Keep all documentation for your fiduciary file, including audits, documentation of compliance with the above items, contract negotiations, and request for proposal responses where the service provider may not be able to meet your requested level of security, but as a fiduciary you made a reasonable effort to balance the plan fees, mitigation of cyber risks, and other competing needs of the plan and its participants.
G-MAP
Model Administrative Procedures For Plan Governance
Fiduciaries must hire professional assistance when they lack the expertise to perform necessary functions. The act of hiring a service provider is a fiduciary function and requires a prudent process that considers relevant information to ensure services are necessary and reasonable. The following procedures are part of G-MAP (Model Administrative Procedures), Steps 3-5, a framework for selecting, monitoring and replacing service providers.

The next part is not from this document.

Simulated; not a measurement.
{"formula": "InTi2F8", "space_group": "Immm", "property": "band gap", "method": {"name": "HSE06, without phonons or spin–orbit coupling", "program": "dft", "known_error": "In our tests HSE06 and r²SCAN disagreed on which magnets are half-metals, as on Co₂MnSi and Co₂FeSi, and we have no test of one spin's gap against measurement."}, "notes": ["HSE06 exaggerates a metal's splitting of the spins, and can make a half-metal of one that really has no such gap, or no moments.", "The calculation keeps the crystal's symmetry, so it could miss a gap that needs orbitals or charges to order, or atoms to pair.", "The remaining notes are on the crystal's structure and ground state.", "r²SCAN+U can choose the wrong magnetic order, or give one to a crystal that really has none.", "A U can give moments to a compound with one d electron that really has none, as it does the metal SrVO₃, and VO₂, whose ions really pair.", "With a U, an order of the d orbitals can distort a crystal far more than it really does."], "caution": "The crystal's structure or ground state is in some doubt; see the notes after the results.", "structure": {"cell": {"a": 3.923, "b": 5.933, "c": 15.789}, "sites": [["In", "2a", 0, 0, 0], ["Ti", "4i", 0, 0, 0.3409], ["F", "4i", 0, 0, 0.2272], ["F", "4j", 0.5, 0, 0.3417], ["F", "8l", 0, 0.2505, 0.4083]], "relaxed_in": "r²SCAN+U (U = 1.4 eV on Ti)", "starting_structure": "a calculated one from the Alexandria database"}, "values": {"band_gap_eV": 0.0, "gap_of_one_spin_eV": 3.85, "sizes_of_the_largest_moments_within_atomic_spheres_μB": {"Ti": 0.34}}, "ground_state": {"method": "r²SCAN+U", "program": "dft", "energy_above_hull_meV_per_atom": 141, "band_gap_eV": 0.0, "magnetic_order": "ferromagnetic", "kind_of_order_is_decided_in_this_method": false}, "notes_on_the_results": {"notes": ["It is a half-metal in HSE06: the minority spin has a gap of 3.85 eV, with the Fermi level about 2.0 eV above the gap's lower edge.", "In r²SCAN+U it is a half-metal too.", "The remaining notes are on the crystal's structure and ground state.", "The crystal's relaxation moved far from the starting structure.", "The crystal's relaxation began in space group P-3m1 with 11 atoms in the primitive cell, and didn't keep that symmetry.", "The magnetic order is undecided, since the lowest states are too close to rank with confidence.", "The ground state's Fermi level lies about 0.4 eV above a gap of about 1.4 eV, with 1 electron between them for every 11 atoms, and about 0.5 eV below a gap of about 0.5 eV, with 1 hole between them for every 11 atoms.", "The crystal comes out as a metal with its U, which suits insulators: a U favours moments, and an order of charges or orbitals that would open a gap can be missed."]}, "run_times": {"this_property": ["HSE06 single point with band energies, 2 runs (11 atoms, 96 k-points, bands at 8 k-points, spin-polarised): 5.3 to 5.8 min each on 16 vCPUs (AMD EPYC).", "PBEsol+U single point, 2 runs (11 atoms, 15 k-points, spin-polarised): 5 to 7 s each on 4 vCPUs (AMD EPYC).", "PBEsol+U search for the lowest filling of the orbitals (11 atoms, 15 k-points, spin-polarised, light settings): 47 s on 4 vCPUs (AMD EPYC).", "Together these used 3.0 vCPU-hours."]}}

Evaluate Needs of the Plan/ Participants
If plan assets are used to compensate service providers, Fiduciaries must ensure the services are necessary for the operation of the plan. Committee should periodically evaluate the needs of the plan/ participants.
Confirm Status of Service Providers
Fiduciaries must receive and review written disclosures from certain “Covered Service Providers” (CSPs); otherwise, the arrangement is a prohibited transaction. Committee should confirm CSP status, as necessary, receipt of required disclosures and fees for services are properly paid from plan assets.
Select & Monitor CSPs
Fiduciaries are required to review and approve arrangements with CSPs to ensure: 1) the services are necessary and 2) the terms and compensation are reasonable. Committee should periodically investigate experience of CSP, nature/scope of services, participant satisfaction, etc. and benchmark value received.